## [ASSIGNMENT]
In the listing below, locate the line that contains "Relaxed structures: ZnS" and the line that contains "ZnS (F-43m), -1%". Restate word for word those two lines and every line between them, and nothing else.

--- START ---

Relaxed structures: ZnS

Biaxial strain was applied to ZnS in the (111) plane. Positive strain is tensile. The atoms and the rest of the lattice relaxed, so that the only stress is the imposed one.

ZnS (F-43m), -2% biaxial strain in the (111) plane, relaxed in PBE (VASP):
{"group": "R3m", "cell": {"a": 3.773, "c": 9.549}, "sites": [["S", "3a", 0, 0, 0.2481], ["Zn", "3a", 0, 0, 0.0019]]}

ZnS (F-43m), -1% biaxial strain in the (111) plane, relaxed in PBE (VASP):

--- END ---
--- START ---

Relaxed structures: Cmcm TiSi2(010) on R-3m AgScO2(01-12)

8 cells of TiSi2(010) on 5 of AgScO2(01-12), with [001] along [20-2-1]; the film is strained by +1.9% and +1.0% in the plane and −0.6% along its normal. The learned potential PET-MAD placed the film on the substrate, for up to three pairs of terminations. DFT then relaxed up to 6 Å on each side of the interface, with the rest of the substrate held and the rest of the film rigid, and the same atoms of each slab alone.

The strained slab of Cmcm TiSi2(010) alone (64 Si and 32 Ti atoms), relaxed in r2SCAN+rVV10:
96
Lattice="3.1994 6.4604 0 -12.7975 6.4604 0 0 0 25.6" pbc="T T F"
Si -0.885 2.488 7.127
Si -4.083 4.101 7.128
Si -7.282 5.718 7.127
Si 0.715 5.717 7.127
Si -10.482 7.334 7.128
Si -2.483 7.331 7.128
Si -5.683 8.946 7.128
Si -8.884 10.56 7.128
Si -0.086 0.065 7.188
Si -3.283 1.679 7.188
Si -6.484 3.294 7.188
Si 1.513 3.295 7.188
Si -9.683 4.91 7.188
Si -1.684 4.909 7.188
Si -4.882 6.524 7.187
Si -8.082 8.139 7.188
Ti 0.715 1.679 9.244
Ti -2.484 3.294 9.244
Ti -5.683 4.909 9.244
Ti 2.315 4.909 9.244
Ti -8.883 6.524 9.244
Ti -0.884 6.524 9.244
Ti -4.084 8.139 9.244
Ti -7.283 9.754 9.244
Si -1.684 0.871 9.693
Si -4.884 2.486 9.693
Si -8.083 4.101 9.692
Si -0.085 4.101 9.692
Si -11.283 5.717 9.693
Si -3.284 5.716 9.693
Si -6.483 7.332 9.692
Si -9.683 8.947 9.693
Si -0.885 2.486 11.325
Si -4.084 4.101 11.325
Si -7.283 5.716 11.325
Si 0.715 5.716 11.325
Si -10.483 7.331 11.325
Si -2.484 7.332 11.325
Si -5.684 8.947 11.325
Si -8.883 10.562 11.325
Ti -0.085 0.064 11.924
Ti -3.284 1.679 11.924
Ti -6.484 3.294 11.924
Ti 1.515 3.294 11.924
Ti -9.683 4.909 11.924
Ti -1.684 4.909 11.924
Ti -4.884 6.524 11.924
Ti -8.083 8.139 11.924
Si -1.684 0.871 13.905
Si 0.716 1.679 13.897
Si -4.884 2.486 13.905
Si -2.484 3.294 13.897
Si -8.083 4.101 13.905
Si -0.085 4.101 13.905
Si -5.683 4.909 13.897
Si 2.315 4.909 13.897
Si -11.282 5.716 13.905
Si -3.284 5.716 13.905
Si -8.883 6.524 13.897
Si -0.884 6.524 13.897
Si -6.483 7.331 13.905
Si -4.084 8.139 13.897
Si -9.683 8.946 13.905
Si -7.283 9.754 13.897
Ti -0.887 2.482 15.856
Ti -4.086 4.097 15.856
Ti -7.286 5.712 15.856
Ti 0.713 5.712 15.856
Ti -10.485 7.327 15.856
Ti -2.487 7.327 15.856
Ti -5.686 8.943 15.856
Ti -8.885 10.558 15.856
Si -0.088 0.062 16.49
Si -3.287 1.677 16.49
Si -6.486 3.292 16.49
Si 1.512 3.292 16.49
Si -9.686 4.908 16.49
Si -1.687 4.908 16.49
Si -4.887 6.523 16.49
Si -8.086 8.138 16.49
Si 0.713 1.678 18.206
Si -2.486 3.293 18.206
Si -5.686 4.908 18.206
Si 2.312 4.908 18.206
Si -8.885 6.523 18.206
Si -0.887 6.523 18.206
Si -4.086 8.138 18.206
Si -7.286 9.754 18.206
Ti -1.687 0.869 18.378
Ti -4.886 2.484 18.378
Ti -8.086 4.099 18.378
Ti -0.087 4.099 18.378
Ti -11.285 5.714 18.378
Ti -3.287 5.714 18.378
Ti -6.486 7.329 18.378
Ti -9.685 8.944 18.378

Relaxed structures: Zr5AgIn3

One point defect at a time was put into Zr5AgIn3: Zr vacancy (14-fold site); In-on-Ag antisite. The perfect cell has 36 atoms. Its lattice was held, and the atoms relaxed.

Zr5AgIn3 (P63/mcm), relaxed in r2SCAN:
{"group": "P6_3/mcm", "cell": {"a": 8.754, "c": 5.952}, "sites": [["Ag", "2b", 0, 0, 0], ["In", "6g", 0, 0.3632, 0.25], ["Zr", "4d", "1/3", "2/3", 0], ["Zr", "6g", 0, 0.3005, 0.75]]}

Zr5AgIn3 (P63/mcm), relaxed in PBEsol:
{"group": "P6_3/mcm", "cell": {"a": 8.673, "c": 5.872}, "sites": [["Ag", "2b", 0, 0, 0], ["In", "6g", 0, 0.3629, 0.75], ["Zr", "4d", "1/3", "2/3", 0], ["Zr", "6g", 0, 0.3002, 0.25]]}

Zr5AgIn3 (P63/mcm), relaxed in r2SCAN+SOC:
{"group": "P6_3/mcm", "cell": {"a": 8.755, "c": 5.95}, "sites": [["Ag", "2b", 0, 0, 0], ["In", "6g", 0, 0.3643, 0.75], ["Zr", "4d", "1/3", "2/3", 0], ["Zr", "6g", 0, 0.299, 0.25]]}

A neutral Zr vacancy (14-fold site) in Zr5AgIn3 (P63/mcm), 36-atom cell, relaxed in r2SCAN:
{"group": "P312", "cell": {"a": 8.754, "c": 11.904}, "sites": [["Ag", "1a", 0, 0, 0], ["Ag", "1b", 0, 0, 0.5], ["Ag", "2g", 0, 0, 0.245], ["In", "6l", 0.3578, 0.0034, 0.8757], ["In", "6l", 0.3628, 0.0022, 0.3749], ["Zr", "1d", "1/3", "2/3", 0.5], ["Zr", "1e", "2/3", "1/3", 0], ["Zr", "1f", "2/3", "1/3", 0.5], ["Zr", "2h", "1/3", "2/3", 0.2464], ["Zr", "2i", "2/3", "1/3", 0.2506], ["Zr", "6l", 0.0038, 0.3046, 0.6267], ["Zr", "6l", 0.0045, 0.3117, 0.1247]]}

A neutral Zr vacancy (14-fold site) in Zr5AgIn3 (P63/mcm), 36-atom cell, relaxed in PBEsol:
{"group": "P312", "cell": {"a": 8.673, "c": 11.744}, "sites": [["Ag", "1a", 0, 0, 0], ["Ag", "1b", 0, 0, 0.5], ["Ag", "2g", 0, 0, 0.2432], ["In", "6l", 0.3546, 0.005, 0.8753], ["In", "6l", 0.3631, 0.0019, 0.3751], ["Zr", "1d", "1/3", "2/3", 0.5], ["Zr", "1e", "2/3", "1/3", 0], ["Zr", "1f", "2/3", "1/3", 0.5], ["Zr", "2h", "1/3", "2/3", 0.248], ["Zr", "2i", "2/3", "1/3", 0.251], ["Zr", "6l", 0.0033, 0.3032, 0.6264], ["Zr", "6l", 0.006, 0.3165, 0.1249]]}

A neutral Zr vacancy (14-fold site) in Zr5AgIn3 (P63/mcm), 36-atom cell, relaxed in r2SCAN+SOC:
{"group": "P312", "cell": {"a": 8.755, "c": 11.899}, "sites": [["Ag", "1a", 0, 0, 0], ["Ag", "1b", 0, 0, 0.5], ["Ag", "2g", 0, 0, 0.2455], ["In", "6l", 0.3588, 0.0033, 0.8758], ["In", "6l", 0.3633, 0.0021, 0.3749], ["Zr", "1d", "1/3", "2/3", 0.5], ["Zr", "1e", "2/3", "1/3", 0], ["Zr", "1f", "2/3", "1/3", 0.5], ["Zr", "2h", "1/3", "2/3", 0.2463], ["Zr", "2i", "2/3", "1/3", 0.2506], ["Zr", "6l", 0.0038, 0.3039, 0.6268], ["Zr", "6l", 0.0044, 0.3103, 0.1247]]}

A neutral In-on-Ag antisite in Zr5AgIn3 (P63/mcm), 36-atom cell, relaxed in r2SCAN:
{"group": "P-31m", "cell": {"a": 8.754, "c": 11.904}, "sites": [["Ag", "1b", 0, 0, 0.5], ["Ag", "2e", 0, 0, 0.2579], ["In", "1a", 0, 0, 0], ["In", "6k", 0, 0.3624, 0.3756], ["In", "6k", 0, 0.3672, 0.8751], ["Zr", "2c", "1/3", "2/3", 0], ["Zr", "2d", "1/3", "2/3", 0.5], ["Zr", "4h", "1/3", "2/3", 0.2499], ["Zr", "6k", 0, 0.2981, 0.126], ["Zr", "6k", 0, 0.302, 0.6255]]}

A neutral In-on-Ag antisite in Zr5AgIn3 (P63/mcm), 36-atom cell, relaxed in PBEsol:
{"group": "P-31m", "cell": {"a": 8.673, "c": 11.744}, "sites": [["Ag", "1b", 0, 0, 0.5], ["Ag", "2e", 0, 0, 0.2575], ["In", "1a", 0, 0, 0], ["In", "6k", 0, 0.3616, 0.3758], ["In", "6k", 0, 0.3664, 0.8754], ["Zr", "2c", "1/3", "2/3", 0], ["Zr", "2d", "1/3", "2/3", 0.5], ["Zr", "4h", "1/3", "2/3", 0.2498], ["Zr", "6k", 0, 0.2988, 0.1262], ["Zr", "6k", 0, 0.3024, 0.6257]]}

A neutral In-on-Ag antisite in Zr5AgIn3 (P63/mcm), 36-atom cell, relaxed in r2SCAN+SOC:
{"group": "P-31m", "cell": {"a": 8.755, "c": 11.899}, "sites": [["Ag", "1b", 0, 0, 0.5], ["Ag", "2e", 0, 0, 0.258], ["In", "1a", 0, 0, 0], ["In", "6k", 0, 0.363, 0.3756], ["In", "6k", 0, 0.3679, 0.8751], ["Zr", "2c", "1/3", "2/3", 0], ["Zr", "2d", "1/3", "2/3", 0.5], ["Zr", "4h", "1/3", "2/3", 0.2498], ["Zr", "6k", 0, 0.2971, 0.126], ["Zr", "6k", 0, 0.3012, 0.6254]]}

--- END ---

## [SOLUTION TO THE EXERCISE]
Relaxed structures: ZnS

Biaxial strain was applied to ZnS in the (111) plane. Positive strain is tensile. The atoms and the rest of the lattice relaxed, so that the only stress is the imposed one.

ZnS (F-43m), -2% biaxial strain in the (111) plane, relaxed in PBE (VASP):
{"group": "R3m", "cell": {"a": 3.773, "c": 9.549}, "sites": [["S", "3a", 0, 0, 0.2481], ["Zn", "3a", 0, 0, 0.0019]]}

ZnS (F-43m), -1% biaxial strain in the (111) plane, relaxed in PBE (VASP):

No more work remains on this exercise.